The commissioners appointed under act of 1850 to prepare a new Code of statute law for the State, finding the law in *390this condition, and presenting something of an anomaly in the admission in evidence of a conveyance of real estate on less stringent proof of its execution than was required as to a conveyance of personalty, incorporated section 1275 in the Code of 1852, and therein provided that “conveyances of any property, whether absolute or on condition, which are acknowledged or proved according to law, and recorded within twelve months from their date, may be received in evidence in any court without further proof,” &o.
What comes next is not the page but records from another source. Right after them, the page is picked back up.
Simulation summary

Q: What does RPBE on rescaled rev-vdW-DF2 geometries give for outward diffusion of O at the Al-terminated Al3Ta(110) surface (the most weakly bound atom of an adsorbed layer of 10.0 O atoms/nm² (7 per cell), with the others left on the surface, from its most stable site 2.15 to 5 Å deep to that up to 2.15 Å deep) (remark: not checked against measurements)?
A: The overall barrier (without zero-point energy) is 0.14 eV.

Q: What does HSE06 on r2SCAN geometries give for a Ga atom (bonded to 4 O; 3.51 Å from the defect) at interstitial H (charge +1; as a hydroxyl; nearest metals Ga at 2.3 Å, Zn at 2.6 Å, Ga at 2.9 Å, In at 3.1 Å and Ga at 3.2 Å) in amorphous phase of In-Ga-Zn-O with 2:2:1 cation stoichiometry (remark: such values missed their lab check; a learned potential made the glass; includes a lasting rearrangement of the glass)?
A: The quadrupole coupling C_Q of ⁷¹Ga is -17.7 MHz.

Task: estimate the HISS result for V_O with added N near the a-Al2O3/a-InGaZnO4 interface (2.0 Å into the amorphous Al2O3 from interface 2) (remark: one site in one model; a lower structure may be missing; not checked against measurements).
Answer: binding energy (positive if bound) relative to a free N atom (Fermi level at the CBM of amorphous InGaZnO4) 3.93 eV

Q: What does DD-PBE0 on HSE06 geometries give for a hafnium–vacancy defect pair (Hf_{In}–V_{Zn}) in InGaZnO4 (IGZO) [P2/m] (Ga and Zn ordered in rows, charge 0, spin 1/2, on the In site with 6 O at a mean 2.19 Å, about C1 symmetry, nucleus: O with 1 Ga at 1.89 Å and 1 Zn at 1.99 Å, with the most spin) (remark: this charge is never the stable one)?
A: The isotropic ¹⁷O hyperfine coupling a is -46.6 MHz, the axial ¹⁷O hyperfine coupling b (A∥ = a + 2b) is -128 MHz, the quadrupole coupling eQVzz/h of ¹⁷O is -13.9 MHz and the net spin on the atom (in its Voronoi cell) is 0.859 electrons.

Task: estimate the transition-state theory on optB88-vdW//r2SCAN+rVV10 result for the reaction Hf(OtBu)4 → Hf(OtBu)3* + OtBu* (Hf(OtBu)4 = tetrakis(tert-butoxo)hafnium) at a full inhibitor layer of ethanol (bound by EtOH → C2H5O* + ½ H2; 5.7 per nm²) on bare (0001) face of ruthenium (1.57 nm² cell, gas at 10 Pa) (remark: not checked against measurements; from a constrained structure, not a true saddle; the final products' energy is unknown; the inhibitors move aside, over an unknown barrier; with estimated vibrations).
Answer: log10 of the net rate per site in s⁻¹, ignoring competing reactions (150 °C) -37.1, log10 of the net rate per site in s⁻¹, ignoring competing reactions (250 °C) -31.0 and log10 of the net rate per site in s⁻¹, ignoring competing reactions (350 °C) -26.9

Q: What does DFT-HSE06 give for oxygen at the carbon position (O_{C}) in 4H-silicon carbide (4H polytype, hexagonal (h) C site, neutral, O relaxed off the site) (remark: from a small supercell, whose images affect the defect strongly)?
A: The on-site force constant of O (softest direction) is 8.4 eV/Å², the on-site force constant of O (intermediate direction) is 13.8 eV/Å² and the on-site force constant of O (stiffest direction) is 22.1 eV/Å².

Q: What does DD-PBE0 give for O-site N in amorphous In-Ga mixed oxide ([In]:[Ga] = 1:2) (at an O site originally bonded to Ga at 1.78 Å, In at 2.05 Å, In at 2.12 Å, Fermi level at the conduction band minimum, against ½N2 and ½O2) (remark: a learned potential made the glass; not checked against measurements, and a related check on crystals missed; one site in one model; includes a lasting rearrangement of the glass)?
A: The formation energy (charge +1) is 7.28 eV.

Task: estimate the HSE06 ΔSCF result for an O atom (bonded to 4 Hf at 2.07 to 2.42 Å; 4.0 Å from the defect's centre; 2.9 Å into the amorphous HfO2 from the interface) at a Si dangling bond (backed by three Si) with Sb in place of the Si (charge 0; 0.3 Å into the Si from the interface) in a stack of HfO2 on Si(001) (remark: atoms' shifts narrowly missed their lab check; one small model of the interface).
Answer: core-level O 1s binding-energy shift (relative to the same atom without the defect) -0.08 eV

Task: estimate the r2SCAN+rVV10 result for bare Ir(111) following bromine adsorption, 15.7 × 10¹⁴ cm⁻² Br added (0.76 nm² cell) (remark: a rebuilt layer, which a real surface needn't reach).
Answer: mean Bader charge (added Br bonded to 1 Ir) -0.26 e and mean Br-Ir bond length (added Br bonded to 1 Ir) 2.438 Å

Q: What does ωB97X-D3(BJ) give for gaseous HfPhCl3⁺ (doublet, cation of: trichloro(phenyl)hafnium)?
A: The Hf-C distance (center to ligand) is 2.335 Å, the Hf-Cl distance (center to ligand) is 2.288 Å, the smallest C-Hf-Cl angle is 104 degrees, the largest C-Hf-Cl angle is 105 degrees and the Cl-Hf-Cl angle is 114 degrees.

Q: What does B2GP-PLYP-D3(BJ)//ωB97X-D3(BJ) give for the gas-phase dissociative electron attachment e⁻ + InCl2(Me-amd) → InCl2 + Me-amd⁻ (Me-amd: N,N'-dimethylacetamidinato) (remark: not checked against measurements)?
A: The thermochemical threshold energy at 0 K is 1.90 eV.

Q: What does r2SCAN+rVV10 give for a free-standing (101) film of 8 cation layers cut from tetragonal (P42/nmc) Hf0.5Zr0.5O2 (indexed on a 3.6 × 3.6 × 5.2 Å cell, Hf and Zr in alternate planes, with 4 × (O replaced by 2 F) on each face per 45 Å² cell) (remark: not checked against measurements; the film left that phase as it relaxed, and what it became depends on the search)?
A: The change from the bulk in the spacing between cation layers 7 and 8 (counted from the face with the higher vacuum level) is 8.7 %.

Task: estimate the DFT (LDA) result for aluminum-doped ZrO2, monoclinic P21/c polymorph, 6.25% cation-site substitution, 1.56% of O sites vacant as compensation (clamped to the polar phase's (111) plane at +3% biaxial strain, in its own lowest orientation, one quasi-random Zr30Al2O63 cell) (remark: not checked against measurements).
Answer: mean static permittivity (at fixed strain) 21.9, static permittivity normal to the film (at fixed strain, with its long axis at about 55° to the film's normal, its twofold axis at about 55° to the film's normal and the normal within its obtuse angle) 20.0, mean optical permittivity 5.31, lowest principal static permittivity (at fixed strain) 17.9, middle principal static permittivity (at fixed strain) 21.8 and highest principal static permittivity (at fixed strain) 26.1

Task: estimate the r2SCAN+rVV10 result for the reaction Hf* + 4 Cl* + 2 NH3(g) → Hf vacancy + HfCl4(NH3)2(g) at a top Hf atom (originally bonded to 4 O and 3 Cl) on chlorinated (-111) facet of m-HfO2 carrying 9.2 Cl per square nanometre (1.31 nm² cell) (remark: not checked against measurements; includes the strain of a crowded layer; may include a rearrangement of the surface).
Answer: overall reaction energy per atom removed -0.55 eV

Task: estimate the r2SCAN-D4//ωB97X-D3(BJ) result for the gas-phase protolysis TaI5 + HCOOH → Ta(HCOO)I4 + HI (remark: the same calculation in ωB97M-V missed its lab check on transition metals' reaction enthalpies).
Answer: reaction enthalpy at 298 K -29.9 kJ/mol

Task: estimate the ωB97X-D3(BJ) result for gaseous AlMe(hfac)⁻ (singlet, anion of: (hexafluoroacetylacetonato)(methyl)aluminium) (remark: a ground state's spin is unsure).
Answer: Hirshfeld charge on the Al atom 0.71 e, Hirshfeld charge on the methyl ligand -0.20 e and Hirshfeld charge on the hexafluoroacetylacetonato ligand -1.5 e

Task: estimate the transition-state theory on ωB97M-V//r2SCAN+rVV10 result for MoO2Cl2 adsorbed on a full inhibitor layer of benzenethiol (bound by PhSH + OH* → C6H5S* + H2O; 2.7 per nm²), less one molecule per cell, on amorphous Al2O3 with 7.2 OH per nm² (1.11 nm² cell) (remark: not checked against measurements; one patch of a glass that a learned potential made; the slab has a lower form; with estimated vibrations).
Answer: Arrhenius activation energy of molecular desorption (400 °C) 1.12 eV, log10 of the rate constant of molecular desorption in s⁻¹ (250 °C) 6.5, log10 of the rate constant of molecular desorption in s⁻¹ (400 °C) 8.9 and log10 of the rate constant of molecular desorption in s⁻¹ (550 °C) 10.4

Task: estimate the transition-state theory on ωB97M-V//r2SCAN+rVV10 result for the reaction [C4H9O3P]H* + HfCp2Me2 → [C4H9O3P]Hf(C5H5)2Me* + CH4 (HfCp2Me2 = bis(cyclopentadienyl)dimethylhafnium) at a full inhibitor layer of butylphosphonic acid (bound by BuPO3H2 + OH* → PC4H10O3* + H2O; 3.4 per nm²) on amorphous SiO2 with 4.1×10¹⁴ OH/cm² (1.45 nm² cell, gas at 10 Pa) (remark: not checked against measurements; one patch of a glass that a learned potential made; the slab has a lower form; with estimated vibrations).
Answer: Arrhenius activation energy of the reaction from the adsorbed state (250 °C) 0.62 eV, log10 of the rate constant of the reaction from the adsorbed state in s⁻¹ (250 °C) 6.3, log10 of the reverse rate constant in s⁻¹ (250 °C) -7.0 and log10 of the reaction probability per collision (250 °C) -4.1

Q: What does r2SCAN+rVV10 give for a ferroelectric Pca2_1 ZrO2(111) film sandwiched between W-terminated WN(0001) electrodes under short-circuit conditions (6 cation planes thick, NiAs-type WN strained to fit the film, abrupt single-domain model, polarization counted from cubic fluorite) (remark: the same calculation in HSE06 missed its lab check)?
A: The electron barrier (interface that the polarization points away from) is 1.20 eV, the electron barrier (interface that the polarization points toward) is 1.81 eV, the hole barrier (interface that the polarization points away from) is 3.17 eV and the hole barrier (interface that the polarization points toward) is 2.56 eV.

Q: What does ωB97M-V with measured sublimation enthalpies and rev-vdW-DF2's formation energy of the solid give for the reaction Pt(acac)2(g) + 1/3 Si3H8(g) → PtSi(s) + 2 CH3C(O)CHCCH2(g) + 1/3 H2(g) + 2 H2O(g) (acac: acetylacetonate) (remark: this method missed its lab check)?
A: The reaction enthalpy at 298 K is -0.07 eV.

Q: What does r2SCAN-D4//ωB97X-D3(BJ) give for the gas-phase ion-pair formation e⁻ + ScCl2(OMe) → ScCl(OMe)⁺ + Cl⁻ + e⁻ (remark: not checked against measurements)?
A: The thermochemical threshold energy at 0 K is 7.95 eV.

Task: estimate the CCSD(T)//ωB97X-D3(BJ) result for the gas-phase dissociative electron attachment e⁻ + OPh → Ph⁻ + O (parent molecule: phenoxyl radical) (remark: not checked against measurements).
Answer: thermochemical threshold energy at 0 K 4.22 eV

Q: What does DFT-r2SCAN give for NiAl [Pm-3m] (in shear on (110) along [1-11], other stresses relaxed)?
A: The true shear stress (at 33.9% shear strain) is 9.47 GPa, the true shear stress (at 35% shear strain) is 9.44 GPa, the true shear stress (at 36.8% shear strain) is 9.18 GPa and the true shear stress (at 38.5% shear strain) is 8.96 GPa.

Task: estimate the harmonic transition-state theory on rev-vdW-DF2 result for AlClF* dissociation to AlCl* + F* on the IrAl(110) surface exposing both Al and Ir (remark: this method missed its lab check on barriers).
Answer: log10 of the forward rate constant in s⁻¹ (200 °C) 2.3, log10 of the forward rate constant in s⁻¹ (300 °C) 4.2, log10 of the forward rate constant in s⁻¹ (400 °C) 5.5 and log10 of the backward rate constant in s⁻¹ (300 °C, per site at unit coverages) 10.8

It can scarcely admit of serious doubt, in view of the fact that theretofore conveyances of realty — -“lands, tenements or hereditaments” — bearing a certificate of acknowledgment or proof, were self-proving, and conveyances of personalty, similarly acknowledged or proved and certified, were not self-proving, that it was the purpose of the commissioners who prepared the Code, and of the legislature which adopted it, to wipe out this senseless distinction; and language more apt to the accomplishment of that purpose — the substitution of the words “any property,” for the terms “lands, tenements or hereditaments,” and. “personal property,” theretofore employed in statutes on the subject of the acknowledgment and record of conveyances — could not be conceived. The term “any” could have no other office to perform, in the connection in which it is thus used, than to emphasize the inclusion of personalty in the statute, and to exclude the contrary construction. The identical language of section 1275 of the Code of 1852 was employed in section 1544 of the Revised Code; but the commissioners who prepared the Code of 1876, not having the necessity for emphasizing the inclusion of personalty brought to their minds, as it was presented to the commissioners of 1852 by the condition of pre-existing law with which the latter had to deal, omitted the word “any.” — Code, 1876, § 2154. And with this omission, which very clearly does not import an intention to change the meaning of the statute, the original section of the Code of 1852 became section 1798 of the Code of 1886.

This resume of the history of the enactment under consideration, we think, demonstrates that a mortgage of personal property is a “conveyance of property” within the meaning of the present statute, admitting such conveyances in evidence without further proof of execution, when they have been acknowledged, or proved, and recorded as required by law. This conclusion is supported by section 2 of the Code, *391found also in all previous codifications, which provides that the word “property,” whenever used in the Code, “includes property real and personal,” unless otherwise apparent from the context. Moreover, the section under consideration is a part of an article devoted to the registration, acknowledgment and probate of conveyances generally, in which, whenever provision is made which applies only to realty or to personalty, as the case may be, the purpose to so limit its application is expressed, and in those instances where the provision may with equal propriety relate to both species of property, the subject-matter is spoken of as “property,” without more. But, aside from all this, the main argument against the conclusion we have attained, is based upon the technical definition of the term “conveyance,” which, it may be admitted, in strict legal parlance is most aptly employed with respect to realty; but that it has the broader significance in this connection, is demonstrated by the fact of its repeated use in the Code of Alabama, and particularly in the title, chapter and article which contains section 1798, solely in relation to personal property. — See §§ 1805, 1806, 1807, 1808, 1814, 1815, 1816, 1819.

It follows that, in our opinion, the Circuit Court erred in excluding the mortgage offered in evidence from the jury, the only objection to its competency being that it was not self-proving under the statute referred to.

The judgment is, therefore, reversed, the non-suit set aside, and the cause restored to the docket.